AVS 46th International Symposium
    Applied Surface Science Division Wednesday Sessions
       Session AS-WeM

Paper AS-WeM11
The Role of SIMS for Interface Control in the MBE Growth of InGaSb/InAS Strained Layer Superlattices

Wednesday, October 27, 1999, 11:40 am, Room 6A

Session: Gaede-Langmuir Award Address and Quantitative Surface Analysis
Presenter: J.S. Solomon, Air Force Research Laboratory
Authors: J.S. Solomon, Air Force Research Laboratory
M.L. Seaford, Air Force Research Laboratory
D.H. Tomich, Air Force Research Laboratory
K.G. Eyink, Air Force Research Laboratory
Correspondent: Click to Email
Secondary ion mass spectrometry (SIMS) was used to evaluate beam flux control used for the molecular beam epitaxial (MBE) growth of an indium gallium antimonide/indium arsenide (InGaSb/InAs) strained layer superlattice. Two methods of control were compared: (1) a computer controlled mechanical shutter and (2) a computer controlled system consisting of both a mechanical shutter and a servo operated valve. The issue is the unintentional incorporation of arsenic in the InGaSb layer due to inadequacies of beam flux control mechanisms, such as shutters, to completely shield sources that are part of a cyclic growth process. Test structures of GaAs and GaSb were used in the study with the former used to evaluated antimony control and the latter used to evaluate arsenic control. SIMS results showed arsenic levels as high as 2-4% in GaSb layers when only a mechanical shutter was used.

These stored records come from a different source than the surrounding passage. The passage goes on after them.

ScPtGa (P-6m2) | HSEsol+SOC (remark: without LO-TO splitting) | highest phonon wavenumber at q = 0 (without LO–TO splitting): 248 cm⁻¹
rhombohedral PdPbF6 (#148), +2% isotropic strain within the (0001) plane | HSE06 (remark: doubtful: it relaxed to a cell whose proportions differ from the given one's by over 8%; without LO-TO splitting) | highest phonon wavenumber at q = 0 (without LO–TO splitting): 575 cm⁻¹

Compound & Case & Theory & Remark & CBM effective mass [m_e] \\
\hline
CaCl2 & sheet, εyy = +3%, other strain components zero, y in-plane and ⊥ shortest lattice vector & PBEsol & doubtful & 0.99 \\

formula	symmetry	theory	volume per atom [A^3/atom]
monoclinic Ga₈O₁₁	P2₁/m	r²SCAN	10.9
hexagonal PbThF₆	P-6m2	r²SCAN+rVV10	14.0
hexagonal EuIr₅	P6/mmm	r²SCAN	17.4
orthorhombic ScPtCu	Cmcm	PBEsol	16.0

Computed values

Q: What does r2SCAN+U give for clinopyroxene CaFeSi2O6?
A: The net moment per magnetic atom with spins free to turn is 0.00 μB.

Q: What does r²SCAN give for orthorhombic lanthanum chromium oxide?
A: The net moment per magnetic atom with spins free to turn is 0.00 μB.

Q: What does r2SCAN+U give for BaFe2O4 (barium monoferrite) (Cmc2_1, No. 36)?
A: The net moment per magnetic atom with spins free to turn is 0.00 μB.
1. germanane (GeH) (#164), isolated sheet, 1 monolayer: LDA ionization energy 5.0 eV
2. S₄SnTi (#12), isolated sheet, 1 monolayer: PBE+D3(BJ) ionization energy 6.3 eV
3. GaInSe₂ (#160), isolated sheet, thickness of 2 layers: PBE+D3 (remark: doubtful) ionization energy 5.4 eV
4. wurtzite MgTe, (112̄0) surface, 6.9 Å thin film: PBE ionization energy 5.8 eV
5. Janus PtSSe, isolated sheet, 1 monolayer: PBE+D3(BJ) (remark: doubtful) ionization energy 6.3 eV
6. scrutinyite-type O₂Sn, (001) surface, 10.5 Å thin film: HSE06@PBE ionization energy 8.6 eV [observed: O2Sn (P42/mnm): ionisation energy = 8.6 eV]
7. Al₂Ga₃N₆Sc (#157), (101̄0) surface, 4.9 Å thin film: PBE ionization energy 5.7 eV
8. As₄Ga₅P (#160), (112̄0) surface, 4.0 Å thin film: PBE ionization energy 5.3 eV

Calculated properties

formula  symmetry  method  result  lab value
Hf2Ni5N  Pmma  r2SCAN meta-GGA  mass density 11.40 g cm⁻³; energy above the lowest-energy combination of other phases 86 meV/atom; atomisation energy per atom 5.75 eV atom⁻¹; density of states at the Fermi energy 0.33 per eV per atom  -
triclinic YCoGaTe5  No. 2  r2SCAN+rVV10  mass density 5.90 g cm⁻³; energy above the lowest-energy combination of other phases 95 meV/atom; atomisation energy per atom 3.73 eV atom⁻¹; density of states at the Fermi energy 0.30 per eV per atom  -
orthorhombic CaCr2S4  No. 62  r2SCAN meta-GGA  mass density 3.60 g cm⁻³; energy above the lowest-energy combination of other phases -7 meV/atom; atomisation energy per atom 4.44 eV atom⁻¹  -
triclinic NiB8  No. 2  r2SCAN meta-GGA  mass density 3.59 g cm⁻³; energy above the lowest-energy combination of other phases 54 meV/atom; atomisation energy per atom 6.02 eV atom⁻¹; density of states at the Fermi energy 0.09 per eV per atom  -
Li5CoO4  P2/c  r2SCAN meta-GGA  mass density 3.38 g cm⁻³; energy above the lowest-energy combination of other phases 90 meV/atom; atomisation energy per atom 4.20 eV atom⁻¹  -
Zn2In2Se5  I-4  r2SCAN+rVV10  mass density 5.40 g cm⁻³; energy above the lowest-energy combination of other phases 6 meV/atom; atomisation energy per atom 3.21 eV atom⁻¹  -
YAl3S6  Cc  r2SCAN+rVV10  mass density 2.67 g cm⁻³; energy above the lowest-energy combination of other phases 120 meV/atom; atomisation energy per atom 4.84 eV atom⁻¹  -
Mg2SiO4  Imm2  r2SCAN meta-GGA  mass density 3.28 g cm⁻³; energy above the lowest-energy combination of other phases 251 meV/atom; atomisation energy per atom 5.61 eV atom⁻¹  Mg2SiO4 (olivine, Pnma): density = 3.22 g/cm³
hexagonal Pd6GaSb2  No. 189  r2SCAN meta-GGA  mass density 10.65 g cm⁻³; energy above the lowest-energy combination of other phases -22 meV/atom; atomisation energy per atom 4.15 eV atom⁻¹; density of states at the Fermi energy 0.17 per eV per atom  -
rhombohedral Rb3Au4In  No. 160  r2SCAN meta-GGA  mass density 7.21 g cm⁻³; atomisation energy per atom 2.56 eV atom⁻¹; density of states at the Fermi energy 0.214 per eV per atom  -
monoclinic Rh2Si2Se  No. 10  r2SCAN+rVV10  mass density 6.81 g cm⁻³; energy above the lowest-energy combination of other phases 69 meV/atom; atomisation energy per atom 5.48 eV atom⁻¹; density of states at the Fermi energy 0.28 per eV per atom  -
monoclinic Ba2SmMgN3  No. 7  r2SCAN meta-GGA  mass density 5.86 g cm⁻³; energy above the lowest-energy combination of other phases 99 meV/atom  -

ScBi2AlO6 [R3], +1% biaxial strain in the (0001) plane; PBE; lattice constant a 5.661 Å; lattice constant c 14.03 Å; density 7.499 g/cm³; mean distance to the nearest neighbour 2.040 Å; shortest distance from O to its first shell of neighbours 1.926 Å; longest distance from O to its first shell of neighbours 2.052 Å
Ca2NbWO6 [#83], at p = 8 GPa; LDA; density of states within about 0.2 eV of the Fermi level 0.276 states/eV per atom
ordered Mg0.5Cd0.5S0.625Se0.375 [#160]; PBEsol; computed band gap 1.05 eV
ordered Ba0.5Ca0.5SnO3 [#123]; MACE-MPA-0 (machine-learned potential); volume 14.0 Å³/atom
ZrSnSe4, sheet, +1.2% uniaxial strain in its plane, at right angles to a shortest lattice vector; PBEsol; work function 5.96 eV
GaScO3 [#148]; PBEsol; lattice constant a 5.165 Å; lattice constant c 13.82 Å; density 5.076 g/cm³; mean distance to the nearest neighbour 1.969 Å; shortest distance from Ga to its first shell of neighbours 1.951 Å; longest distance from Ga to its first shell of neighbours 2.083 Å
Al2NP [#160], -3% [1-100] uniaxial strain; PBE+D3; energy relative to the unstrained cell 5.884 meV/atom; uniaxial stress, positive in tension -4.231 GPa
Cs2SnBr4Cl2 [I4/mmm]; LDA (remark: doubtful); hole mass (harmonic mean over directions) 0.862 m_e
Sc5InN6 [Cmmm]; PBE (remark: doubtful); hole mass (harmonic mean over directions) 0.501 m_e
MoRu [#187], (0001) biaxial strain, ε = -1.2%; LDA; density of states within about 0.2 eV of the Fermi level 0.836 states/eV per atom; mean Fermi velocity 5.468 10⁵ m/s
WMo [Cmmm]; LAK; computed band gap 0.00 eV
CoNiCu2 [Pmm2]; r2SCAN; density of states within about 0.2 eV of the Fermi level 0.661 states/eV per atom; mean Fermi velocity 3.727 10⁵ m/s; spin polarisation near the Fermi level -48.51 %; largest spin moment on one atom 1.974 μB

Neither arsenic nor antimony were detected in their respective test structures when growth was controlled with the combination of mechanical shutter and valve. SIMS results correlated with arsenic and antimony levels determined by high resolution x-ray diffraction (HRXRD) analysis of the same test structures. Finally, HRXRD showed improved interface integrity in the SLS structures grown using the combination of mechanical shutter and vale to control arsenic and antimony beam fluxes.